QUESTIONS ON THE MATERIAL ::
1 – The profile of Carmel Berkson below says she majored in history at Duke despite being artistically inclined. In one to three sentences, explain why she made that choice.
2 – According to the profile of Carmel Berkson below, in what year did she first travel to India?
━━━━━ QUOTED PASSAGE ━━━━━
Carmel Berkson '46

Inspired by ancient Indian art

 

 Davindra Lokhande

Carmel Berkson had been a practicing sculptor for more than twenty years when she took her first trip to India in 1970. What began as an international jaunt turned into a lifelong passion for a culture and a place that has become her adopted home.

“When I was a student at Duke,” says Berkson, “the names of Gandhi and Nehru may have reached us via the press, but the phantasmagoria that is India had no relevance in our lives.”

Originally from New York, Berkson arrived at Duke as World War II
played out on the global stage. Although she was artistically inclined, the lack of any art courses to speak of compelled her to major in history. “Then as now,” says Berkson, who lives in Mumbai, “the study of history leads us into all else.”

After graduating, she attended Columbia University and studied with renowned sculptor Milton Hebald. She spent the next twenty-two years raising a family with Martin Fleisher B.S.E.E. '45, whom she met at Duke while he was training in the V12 Naval Program, and creating sculpture in clay, wood, plaster, and metal. When a friend invited her to go to India, Berkson accepted, thinking it would be a fun adventure. But the trip turned out to be revelatory. She was immediately entranced by what she found during excursions to such ancient sites as the extensive and intricately carved caves at Elephanta Island, Ellora, and Mahabalipuram. Berkson was so moved by the compressed energy and ancient tradition inherent in the sculptures that she felt compelled to put aside her own work to learn more about that of India.

“There was no question that the individual who worked alone as I had done was more or less irrelevant,” says Berkson, who was awed by the collaborative nature of the work she observed. “In India, there had been no break in the ancient traditions of cooperative ventures among royalty, scholars, artists, artisans, architects, and priests.”
━━━━━ DATASET SECTION ━━━━━
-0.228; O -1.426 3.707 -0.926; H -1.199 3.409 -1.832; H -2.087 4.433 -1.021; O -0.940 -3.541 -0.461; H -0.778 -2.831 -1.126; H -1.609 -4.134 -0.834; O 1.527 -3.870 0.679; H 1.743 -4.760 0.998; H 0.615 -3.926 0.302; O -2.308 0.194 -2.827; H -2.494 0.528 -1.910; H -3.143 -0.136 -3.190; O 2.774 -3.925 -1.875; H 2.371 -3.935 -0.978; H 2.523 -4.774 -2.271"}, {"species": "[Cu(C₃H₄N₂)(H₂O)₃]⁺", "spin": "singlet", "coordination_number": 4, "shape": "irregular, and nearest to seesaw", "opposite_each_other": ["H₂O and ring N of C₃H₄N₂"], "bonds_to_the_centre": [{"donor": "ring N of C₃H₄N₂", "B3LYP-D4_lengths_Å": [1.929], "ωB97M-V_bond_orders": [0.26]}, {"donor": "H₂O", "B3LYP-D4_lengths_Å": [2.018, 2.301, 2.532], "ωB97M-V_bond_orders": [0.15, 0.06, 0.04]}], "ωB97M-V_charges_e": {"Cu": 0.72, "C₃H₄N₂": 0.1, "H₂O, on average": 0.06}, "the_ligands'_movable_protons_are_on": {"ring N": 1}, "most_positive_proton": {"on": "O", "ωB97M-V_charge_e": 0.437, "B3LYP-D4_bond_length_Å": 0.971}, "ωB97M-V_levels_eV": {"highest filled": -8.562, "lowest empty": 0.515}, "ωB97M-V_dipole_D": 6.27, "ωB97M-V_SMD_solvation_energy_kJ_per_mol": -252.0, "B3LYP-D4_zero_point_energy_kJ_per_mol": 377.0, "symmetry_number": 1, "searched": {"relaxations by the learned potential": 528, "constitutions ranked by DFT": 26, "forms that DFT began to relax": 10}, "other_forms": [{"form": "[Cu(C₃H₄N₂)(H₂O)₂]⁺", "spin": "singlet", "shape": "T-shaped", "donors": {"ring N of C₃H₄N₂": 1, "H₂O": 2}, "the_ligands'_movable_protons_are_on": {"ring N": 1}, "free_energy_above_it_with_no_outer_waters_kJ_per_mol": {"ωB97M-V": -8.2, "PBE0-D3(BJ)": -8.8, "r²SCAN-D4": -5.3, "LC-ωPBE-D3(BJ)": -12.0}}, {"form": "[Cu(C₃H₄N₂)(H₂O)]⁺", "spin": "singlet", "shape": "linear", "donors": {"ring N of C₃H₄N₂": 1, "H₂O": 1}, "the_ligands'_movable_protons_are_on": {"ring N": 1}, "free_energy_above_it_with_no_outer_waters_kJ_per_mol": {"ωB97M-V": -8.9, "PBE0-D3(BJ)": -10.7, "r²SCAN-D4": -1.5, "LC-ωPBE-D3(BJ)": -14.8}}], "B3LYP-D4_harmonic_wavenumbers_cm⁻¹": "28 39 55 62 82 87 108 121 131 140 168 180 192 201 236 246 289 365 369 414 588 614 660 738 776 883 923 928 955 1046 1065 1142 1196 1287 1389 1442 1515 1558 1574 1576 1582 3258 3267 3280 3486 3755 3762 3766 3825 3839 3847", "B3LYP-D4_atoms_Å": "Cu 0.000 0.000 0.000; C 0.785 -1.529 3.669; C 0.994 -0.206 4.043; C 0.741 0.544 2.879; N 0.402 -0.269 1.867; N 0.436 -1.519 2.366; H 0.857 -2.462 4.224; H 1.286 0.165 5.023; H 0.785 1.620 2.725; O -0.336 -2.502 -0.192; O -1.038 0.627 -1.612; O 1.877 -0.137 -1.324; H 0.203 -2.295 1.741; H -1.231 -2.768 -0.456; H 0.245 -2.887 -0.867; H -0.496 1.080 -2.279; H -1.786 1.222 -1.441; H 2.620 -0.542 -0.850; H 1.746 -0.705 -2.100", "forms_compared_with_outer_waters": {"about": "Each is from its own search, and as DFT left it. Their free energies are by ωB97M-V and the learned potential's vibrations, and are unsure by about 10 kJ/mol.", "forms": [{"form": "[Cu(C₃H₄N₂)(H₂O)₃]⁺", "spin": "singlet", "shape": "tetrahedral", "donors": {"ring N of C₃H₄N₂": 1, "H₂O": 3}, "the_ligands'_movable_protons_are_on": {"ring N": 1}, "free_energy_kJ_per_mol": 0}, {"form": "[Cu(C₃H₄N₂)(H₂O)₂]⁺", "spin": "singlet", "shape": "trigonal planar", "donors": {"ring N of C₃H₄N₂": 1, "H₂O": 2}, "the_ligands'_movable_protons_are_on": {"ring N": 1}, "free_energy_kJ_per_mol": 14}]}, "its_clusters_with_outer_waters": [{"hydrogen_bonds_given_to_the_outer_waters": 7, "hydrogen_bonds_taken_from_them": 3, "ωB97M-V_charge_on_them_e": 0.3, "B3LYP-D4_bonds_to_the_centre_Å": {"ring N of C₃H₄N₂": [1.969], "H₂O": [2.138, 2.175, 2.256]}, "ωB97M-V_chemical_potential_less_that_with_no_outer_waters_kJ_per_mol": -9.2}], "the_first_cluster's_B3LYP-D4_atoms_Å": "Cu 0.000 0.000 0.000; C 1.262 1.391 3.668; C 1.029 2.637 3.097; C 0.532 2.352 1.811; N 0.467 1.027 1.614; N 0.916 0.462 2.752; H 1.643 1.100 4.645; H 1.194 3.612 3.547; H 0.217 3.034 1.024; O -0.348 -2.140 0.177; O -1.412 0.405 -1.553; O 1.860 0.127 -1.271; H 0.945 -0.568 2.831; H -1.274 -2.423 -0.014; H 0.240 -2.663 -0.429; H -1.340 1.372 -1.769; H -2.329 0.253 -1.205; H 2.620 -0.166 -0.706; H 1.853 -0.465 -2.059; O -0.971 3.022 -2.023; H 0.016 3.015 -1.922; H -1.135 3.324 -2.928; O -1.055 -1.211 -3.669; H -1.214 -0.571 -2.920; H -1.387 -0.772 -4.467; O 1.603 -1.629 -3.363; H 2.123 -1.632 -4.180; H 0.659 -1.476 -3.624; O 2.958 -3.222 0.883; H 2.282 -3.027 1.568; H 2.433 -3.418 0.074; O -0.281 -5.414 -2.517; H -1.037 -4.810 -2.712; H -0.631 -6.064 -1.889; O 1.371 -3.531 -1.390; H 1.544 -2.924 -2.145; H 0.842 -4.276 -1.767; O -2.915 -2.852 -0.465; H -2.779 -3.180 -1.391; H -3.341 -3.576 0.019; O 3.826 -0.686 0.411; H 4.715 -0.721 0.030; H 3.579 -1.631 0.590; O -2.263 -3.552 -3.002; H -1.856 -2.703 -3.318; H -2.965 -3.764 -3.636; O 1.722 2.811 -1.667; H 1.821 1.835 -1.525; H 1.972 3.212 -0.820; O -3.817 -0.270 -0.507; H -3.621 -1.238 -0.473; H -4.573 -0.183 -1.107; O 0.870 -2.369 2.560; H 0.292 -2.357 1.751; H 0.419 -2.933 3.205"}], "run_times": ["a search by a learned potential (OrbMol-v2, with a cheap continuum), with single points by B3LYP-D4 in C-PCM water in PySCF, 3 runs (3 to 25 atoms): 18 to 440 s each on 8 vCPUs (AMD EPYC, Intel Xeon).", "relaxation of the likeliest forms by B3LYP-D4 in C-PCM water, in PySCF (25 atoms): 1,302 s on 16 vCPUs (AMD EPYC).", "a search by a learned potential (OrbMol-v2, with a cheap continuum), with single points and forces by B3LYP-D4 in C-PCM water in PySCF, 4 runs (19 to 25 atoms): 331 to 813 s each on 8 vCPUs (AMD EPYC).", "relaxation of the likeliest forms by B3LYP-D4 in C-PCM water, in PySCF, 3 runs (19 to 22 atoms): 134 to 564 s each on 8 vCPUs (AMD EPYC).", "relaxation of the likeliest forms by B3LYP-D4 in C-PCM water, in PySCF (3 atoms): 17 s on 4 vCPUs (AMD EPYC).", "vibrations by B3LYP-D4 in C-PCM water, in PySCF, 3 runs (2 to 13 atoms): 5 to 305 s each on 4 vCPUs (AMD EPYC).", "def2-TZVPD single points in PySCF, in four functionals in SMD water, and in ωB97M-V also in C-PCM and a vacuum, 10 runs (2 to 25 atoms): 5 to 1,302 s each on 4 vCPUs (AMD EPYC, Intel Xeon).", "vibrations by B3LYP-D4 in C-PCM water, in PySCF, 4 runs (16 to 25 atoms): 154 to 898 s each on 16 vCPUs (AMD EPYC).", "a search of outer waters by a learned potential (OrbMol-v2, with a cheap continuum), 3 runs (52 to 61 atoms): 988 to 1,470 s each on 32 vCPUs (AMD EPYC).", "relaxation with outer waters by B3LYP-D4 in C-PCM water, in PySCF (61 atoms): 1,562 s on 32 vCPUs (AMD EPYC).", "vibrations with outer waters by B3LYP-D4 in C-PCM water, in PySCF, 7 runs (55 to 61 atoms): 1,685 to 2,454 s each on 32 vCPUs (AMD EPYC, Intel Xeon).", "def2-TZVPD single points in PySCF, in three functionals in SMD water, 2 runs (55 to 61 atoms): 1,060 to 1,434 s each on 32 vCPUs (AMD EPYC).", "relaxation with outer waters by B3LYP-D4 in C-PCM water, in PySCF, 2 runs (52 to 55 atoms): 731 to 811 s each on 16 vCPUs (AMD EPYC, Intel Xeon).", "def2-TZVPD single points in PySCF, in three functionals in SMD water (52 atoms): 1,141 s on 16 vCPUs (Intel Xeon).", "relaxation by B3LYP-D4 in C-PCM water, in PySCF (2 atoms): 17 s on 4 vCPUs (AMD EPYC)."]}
━━━━━
EXERCISE SOLUTIONS ::
1 – She majored in history because Duke offered almost no art courses at the time, which left her no real option in art.

2 – 1970